Convex Primitive Decomposition for Collision Detection

TL;DR

The paper addresses the challenge of efficiently generating collision objects for complex meshes by introducing a bottom-up convex primitive decomposition that fits parametric primitives to enclose the input surface. It builds on quadric-based linear operators to derive primitive orientations and uses a greedy, volume-based merging strategy to produce compact, editable colliders. Empirical results on a large Sketchfab dataset show closer input adherence, lower memory usage, and faster rigid-body simulation than prior convex-decomposition methods, supporting practical adoption in game pipelines. The approach emphasizes editor-friendly workflows, non-reliance on learning, and scalability to meshes with millions of faces, enabling robust, efficient collision proxies for real-time applications.

Abstract

Creation of collision objects for 3D models is a time-consuming task, requiring modelers to manually place primitives such as bounding boxes, capsules, spheres, and other convex primitives to approximate complex meshes.
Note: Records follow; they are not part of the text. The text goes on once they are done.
Simulation summary

compound; case; method; remark; result
gaseous Fe(CO)3(NMe3); name: tricarbonyl(trimethylamine)iron; B2GP-PLYP-D3(BJ)//ωB97X-D3(BJ); "not checked against measurements; spin-contaminated"; "vertical ionization energy 6.59 eV; vertical electron affinity -0.31 eV; adiabatic electron affinity 0.40 eV; anion vertical detachment energy 0.75 eV"
gaseous Se(vinyl); name: vinylselenium; PBE0-D3(BJ)//ωB97X-D3(BJ); not checked against measurements; "vertical ionization energy 8.63 eV; vertical electron affinity 1.93 eV; adiabatic electron affinity 2.00 eV; anion vertical detachment energy 2.02 eV"
gaseous ZnEt(iBu); name: ethyl(isobutyl)zinc; ωB97M-V//ωB97X-D3(BJ); -; vertical ionization energy 8.60 eV
gaseous SbH2(NHMe); name: dihydrido(methylamido)antimony; ωB97M-V//ωB97X-D3(BJ); not checked against measurements; "vertical ionization energy 8.87 eV; adiabatic ionization energy 8.08 eV"
gaseous Rh(acac)2; name: bis(acetylacetonato)rhodium; ωB97M-V//ωB97X-D3(BJ); not checked against measurements; "vertical ionization energy 7.80 eV; vertical electron affinity 1.34 eV; adiabatic electron affinity 1.44 eV; anion vertical detachment energy 1.46 eV"
gaseous SnH(NH2)3; name: triamidohydridotin; r2SCAN-D4//ωB97X-D3(BJ); not checked against measurements; "vertical ionization energy 8.50 eV; adiabatic ionization energy 8.26 eV"
gaseous SiHBrI2; name: bromodiiodosilane; B2GP-PLYP-D3(BJ)//ωB97X-D3(BJ); -; vertical ionization energy 9.53 eV
gaseous TaF4(NCO); name: tetrafluoro(isocyanato)tantalum; B2GP-PLYP-D3(BJ)//ωB97X-D3(BJ); not checked against measurements; "vertical ionization energy 12.38 eV; adiabatic ionization energy 11.01 eV; vertical electron affinity 0.84 eV; adiabatic electron affinity 1.39 eV; anion vertical detachment energy 2.59 eV"
gaseous HfBr; name: hafnium monobromide; CCSD(T)//ωB97X-D3(BJ); "not checked against measurements; includes a large, rough spin-orbit shift"; "vertical ionization energy 7.11 eV; adiabatic ionization energy 7.01 eV"
gaseous Ta(NtBu)(NMe2)2; name: (tert-butylimido)bis(dimethylamido)tantalum; PBE0-D3(BJ)//ωB97X-D3(BJ); not checked against measurements; "vertical ionization energy 6.39 eV; adiabatic ionization energy 5.83 eV; vertical electron affinity 0.35 eV; adiabatic electron affinity 0.43 eV; anion vertical detachment energy 0.44 eV"
gaseous InMe(OAc); name: (acetato)(methyl)indium; r2SCAN-D4//ωB97X-D3(BJ); not checked against measurements; "vertical ionization energy 7.58 eV; adiabatic ionization energy 6.57 eV; vertical electron affinity 1.19 eV; adiabatic electron affinity 1.67 eV; anion vertical detachment energy 2.11 eV"
gaseous CaCl2; name: calcium dichloride; PBE0-D3(BJ)//ωB97X-D3(BJ); not checked against measurements; "vertical ionization energy 10.28 eV; adiabatic ionization energy 9.53 eV; vertical electron affinity 0.88 eV; adiabatic electron affinity 1.12 eV; anion vertical detachment energy 1.36 eV"
gaseous Si(O)Me2; name: dimethyloxosilicon; B2GP-PLYP-D3(BJ)//ωB97X-D3(BJ); not checked against measurements; "vertical ionization energy 9.93 eV; adiabatic ionization energy 9.50 eV; adiabatic electron affinity 0.30 eV; anion vertical detachment energy 1.20 eV"
gaseous [LiCl]2; name: lithium chloride dimer; PBE0-D3(BJ)//ωB97X-D3(BJ); not checked against measurements; "vertical ionization energy 10.25 eV; adiabatic ionization energy 9.25 eV"
gaseous InCl2(NH3); name: amminedichloroindium; B2GP-PLYP-D3(BJ)//ωB97X-D3(BJ); not checked against measurements; "vertical ionization energy 8.11 eV; adiabatic ionization energy 6.98 eV; vertical electron affinity 1.92 eV; adiabatic electron affinity 2.75 eV; anion vertical detachment energy 3.52 eV"
gaseous SiCl3(OPh); name: trichloro(phenoxy)silane; r2SCAN-D4//ωB97X-D3(BJ); not checked against measurements; "vertical ionization energy 8.96 eV; adiabatic ionization energy 8.39 eV; adiabatic electron affinity 0.72 eV; anion vertical detachment energy 2.75 eV"
gaseous AlCl2(OEt); name: dichloro(ethoxo)aluminium; PBE0-D3(BJ)//ωB97X-D3(BJ); not checked against measurements; "vertical ionization energy 10.59 eV; adiabatic ionization energy 9.80 eV; adiabatic electron affinity 1.02 eV; anion vertical detachment energy 2.41 eV"
gaseous ScF2; name: scandium difluoride; ωB97M-V//ωB97X-D3(BJ); not checked against measurements; "vertical ionization energy 7.12 eV; vertical electron affinity 1.10 eV; adiabatic electron affinity 1.13 eV; anion vertical detachment energy 1.17 eV"
gaseous Zr(NMe2)4; name: tetrakis(dimethylamido)zirconium (TDMAZ); r2SCAN-D4//ωB97X-D3(BJ); not checked against measurements; "vertical ionization energy 6.68 eV; adiabatic ionization energy 6.46 eV"
gaseous IrFCl2; name: dichlorofluoroiridium; r2SCAN-D4//ωB97X-D3(BJ); not checked against measurements; "vertical ionization energy 9.75 eV; vertical electron affinity 2.76 eV; adiabatic electron affinity 2.99 eV; anion vertical detachment energy 3.19 eV"
gaseous TaI5; name: tantalum pentaiodide; CCSD(T)//ωB97X-D3(BJ); "not checked against measurements; includes a large, rough spin-orbit shift"; vertical ionization energy 8.56 eV
gaseous FeI(CO)3; name: tricarbonyliodoiron; PBE0-D3(BJ)//ωB97X-D3(BJ); "not checked against measurements; a ground state's spin is unsure"; "vertical ionization energy 8.32 eV; adiabatic ionization energy 7.83 eV; adiabatic electron affinity 2.75 eV"
gaseous CdO; name: cadmium monoxide; CCSD(T)//ωB97X-D3(BJ); "not checked against measurements; spin-contaminated; the neutral has a lower form"; vertical ionization energy 8.52 eV
gaseous ReI3; name: rhenium triiodide; PBE0-D3(BJ)//ωB97X-D3(BJ); not checked against measurements; "vertical ionization energy 7.88 eV; adiabatic ionization energy 7.59 eV; adiabatic electron affinity 2.81 eV"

While there has been work in automatic approximate convex decompositions of meshes using convex hulls, they are not practical for applications with tight performance budgets such as games due to slower collision detection and inability to manually modify the output while maintaining convexity as compared to manually placed primitives. Rather than convex decomposition with convex hulls, we devise an approach for bottom-up decomposition of an input mesh into convex primitives specifically for rigid body simulation inspired by quadric mesh simplification. This approach fits primitives to complex, real-world meshes that provide plausible simulation performance and are guaranteed to enclose the input surface. We test convex primitive decomposition on over 60 models from Sketchfab, showing the algorithm's effectiveness. On this dataset, convex primitive decomposition has lower one-way mean and median Hausdorff and Chamfer distance from the collider to the input compared to V-HACD and CoACD, with less than one-third of the complexity as measured by total bytes for each collider. On top of that, rigid-body simulation performance measured by wall-clock time is consistently improved across 24 tested models.

Figures (29)

• Figure 1: Convex primitive decomposition on a complex non-manifold mesh with boundaries. Output primitives tightly adhere to the input, and is more efficient in simulation than convex hulls. To test performance, we drop spheres on each collider and measure frame times$^\downarrow$. Our approach has the closest simulation to the original mesh (i.e. balls in the stairwell), but with higher efficiency than CoACD or V-HACD shown in the plot, where x-axis indicates the frame number, y-axis indicates time taken. Green in our approach indicates a bounding box, yellow a cylinder, dark blue a trapezoidal prism, light blue a sphere, and red a capsule. For CoACD and V-HACD, colors are randomly assigned per convex component. Rendering artifacts on V-HACD are due to flipped faces. sin_nass.
• Figure 2: Primitives supported in our approach. First, axes are computed as the eigendecomposition of a quadric, $a_z$ corresponds to the minimum eigenvalue's eigenvector, $a_x$ the max. These axes are then used to compute an oriented bounding box (OBB). The OBB's center $c$ and the axes are then used to fit all other primitives.
• Figure 3: The Robot Vera model, tested in collision simulation by dropping 5000 spheres on top of it. A snapshot of our test simulation is shown on the right, with the model from our approach. Our approach is closer to the input model than CoACD, while having better performance as shown in the plot above. More model comparisons are in Fig. \ref{['fig:additional-sim-times']}. JohnMesplay.
• Figure 4: Our approach decomposes the input mesh into a number of primitives which more closely adhere to the input mesh than CoACD, while allowing faster collision detection. Dark regions on the input mesh are due to overlapping non-manifold faces. Frame duration comparisons for simulation of collision with 5000 dropping balls are shown below; our approach has faster simulation than CoACD on all frames. Dixbit.
• Figure 5: Our approach can cleanly preserve holes in the non-manifold, non-watertight input mesh, maintaining its traversability as shown by the number of balls that can pass through in the second row. Prior convex decomposition approaches reduce the size of holes due to voxelization and preprocessing needed to make the mesh manifold and watertight, changing the collision behavior of the output collider. Talaei-dev.